Monday, 14 January 2013

Portuguese egg tart - my old own version

The egg tart is probably the signature piece of the Portuguese people. Even on this side of the world, it´s very popular, although considerably different from the tarts we have in Portugal. At least the egg tarts I´ve tried here in Singapore are more quiche-like to me, but I´ve heard that the ones in Macau are very similar to the Portuguese tarts, which I believe to be true since Macau was a Portuguese colony for over 400 years, until 1999. Macau is definitely in my traveling list!

I have a recipe that I learned when I was 15 and I´ve kept it with me for all these years. I knew it would come in handy to surprise my non-Portuguese friends some day :) The basic different between my egg tart and the real one is that I don´t use puff pastry. I  would either have to made it myself - which is quite challenging - or buy it, so a prefer to make the pastry that came with the recipe. I also use a larger mold instead of several smaller ones. 

Needless to say that I have already made this recipe a few times and yesterday was one of the occasions, as I was having a couple friend of ours over for an afternoon snack.


Trust me, this recipe is very easy to make and puts a smile on any face! So please take note:

For the pastry you need:
- 150 grams of flour
- 60 grams of sugar
- 75 grams of melted butter
- 1 egg

Mix all the ingredients and line the mold with it, letting it cool down in the fridge for about 15 minutes. In the meantime, prepare the filling.

And for that you need:

- 1/2 L of milk
- 7 table spoons of sugar
- 2 peels of lemon (makes all the difference to use the peels!)
- 4 egg yalks
- 2 table spoons of corn flour (Maizena flour)

In a pan, mix the milk, the sugar, the eggs and the lemon, put on the stove and let it heat up.
Then dissolve the corn flour in a little bit of cold milk and add it to the mix in the pan. Keep stirring until the filling becomes creamy and ticker.

Remove the pastry from the fridge and pour the filling in. Let it cook in the oven for about 40 minutes at 180º, until the filling gets some dark/burned spots. As you can see in my photo, I didn´t get that result, with my new oven I never do actually... I have tried all the programs possible but for some weird reason I never get the finishing I would like to have. Anyways, for your reference, look at the image on the top part of the blog.

The egg tart is delicious, creamy, very light and always a hit! How can you not love it?

==========

● What is expected:
According to the egg tart post, why does the writer make the pastry that came with the recipe instead of using puff pastry? Answer in one or two sentences.

==========

| compound | space group | system | method | result |
|---|---|---|---|---|
| ZrTi2Ru | P4/mmm | - | HISS | density of states within about 0.2 eV of the Fermi level 0.740 states/eV per atom; mean Fermi velocity 3.620 10⁵ m/s |
| NbZn2Mg | P4/mmm | on the lattice of NbZn2Al | PBEsol | density of states within about 0.2 eV of the Fermi level 0.422 states/eV per atom; mean Fermi velocity 4.481 10⁵ m/s; Drude plasma energy (mean over directions) 4.372 eV; Drude plasma energy (in the basal plane) 4.494 eV; Drude plasma energy (along c) 4.117 eV; resistivity times mean free path, ρλ (mean over directions) 14.64 10⁻¹⁶ Ω m² |
| Y2PtCu | Amm2 | - | r²SCAN+SOC | density of states within about 0.2 eV of the Fermi level 0.604 states/eV per atom; mean Fermi velocity 4.205 10⁵ m/s |
| Ni3PtAl4 | Pmmm | on the lattice of Ru3PtAl4 | r2SCAN | density of states within about 0.2 eV of the Fermi level 0.387 states/eV per atom |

==========

● Response area:
Using puff pastry would mean either making it at home, which the writer finds quite challenging, or buying it. The writer therefore prefers to make the pastry that came with the recipe.